SOURCE PASSAGE |
——
I’ve still been keeping up with my daily yoga, and better yet, Samara is back in town Saturday doing a focused class on hamstrings. I’m trying to decide between getting up super early and going to a Nitro class (which is high intensity cardio using all bodyweight exercises – it really kicks the endorphins into gear!), or getting up not quite as early (I maybe get an extra 30 minutes?) and getting a good 30 minutes of treadmill speedwork in. We’ll see. Good habits are good, and shaking up the rut is better, but so much change in one week is a lot to ask. 🙂
My good intentions of keeping this blog relatively updated (1-2 posts a week) has fallen by the wayside, and for no good reason, I might add. Well, maybe that isn’t true. I haven’t felt terribly inspired to write. I’ve been reading voraciously – news, blogs, fiction – looking for the highest quality that I can find, but I have not been inspired to write. Which is interesting, because usually that does the trick.
So, anyway, sometimes you have to fake it til you make it, so here goes.
I’ve been thinking a lot these last few weeks about self care. After feeling pretty strong for a few weeks, my hip (piriformis, sciatic nerve, right glute, what-have-you) flared up again after what I thought was a strong 6 mile run a couple of weeks ago. I took the following week off from running, and since then have only been running twice a week at about 3-4 miles a pop. I don’t have any races scheduled until next Spring, and given how the weather has been already, it’s a good time to take a breather from running long and get healthy.
One of the ways I am doing that? Yoga.
Here’s the thing: I really don’t much care for yoga. It’s one of those exercises that I feel better *after it’s over*, but I don’t particularly enjoy it and I have to force myself to do it. The classes are usually really long and a little pricey, which makes it even worse for me. I would much rather go for a run or go all out at HIIT. I’m also not terribly flexible (a sign I need it), and while I’ve stopped caring long ago what I look like compared with others in class, it’s still a little demoralizing to watch everyone touch their toes while you are barely grazing your knees.
——
QUESTIONS TO ANSWER |
- 1) Using the blog post on yoga and self care, answer these short questions.
(a) What is Samara's Saturday class focused on?
(b) How long was the run after which the writer's hip flared up again?
(c) Until when does the writer have no races scheduled?
- 2) Which three kinds of material does the writer of the blog post on yoga and self care mention reading voraciously? List them all.
- 3) Does each statement below agree with the blog post on yoga and self care? Reply yes or no for each, and quote the deciding words from the post.
(a) The writer finds yoga enjoyable while doing it.
(b) The writer took a week off from running.
(c) The writer describes yoga classes as usually short.

COLLECTED DATA |
——
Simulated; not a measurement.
{"series": "A free film of α (corundum, R-3c) Ga2O3 with (0001) faces, 6 layers of cations thick, at its crystal's own lattice, with both faces ended alike", "what_changes": "the ending", "about": "These values are gathered from the members' own records, and the series may have further members that aren't given here. A pair of members is compared in the methods that have both. The methods disagree on it if two put it in opposite orders, each by more than any stated margin, and it's otherwise too close to tell if one is within that margin. Signs are counted likewise. A percentage is null where the mean size is within the margin. Agreement between methods doesn't show that they're right.", "quantities": [{"quantity": "the film's gap, in eV", "methods_and_checks": [{"for": ["bare"], "about": "Single points, in VASP unless another code is named, on r²SCAN+rVV10 structures that the learned potential PET-MAD searched, at 0 K with static nuclei. One-shot HSE06 is HSE06's energy and levels on r²SCAN+rVV10's orbitals, without self-consistency. The crystals' ionisation energies in HSE06, one-shot or self-consistent, against 9 from photoemission on oxides and GaN: 7% off on average (our mark is 10%), and 3 are too large in size; the changes between them are 71% off (mark 50%), and 24 of 27 go the right way. This missed our marks. A search with twice the effort, from another seed, found a lower form, by over 0.02 J/m², in 0 of 39 bare films that keep their phase. The largest gain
——
ACTIVITY ANSWERS |
- 1)
(a) Hamstrings.
(b) 6 miles.
(c) Until next Spring.

- 2)
- news
- blogs
- fiction

- 3)
(a) No: "I don’t particularly enjoy it and I have to force myself to do it"
(b) Yes: "I took the following week off from running"
(c) No: "The classes are usually really long"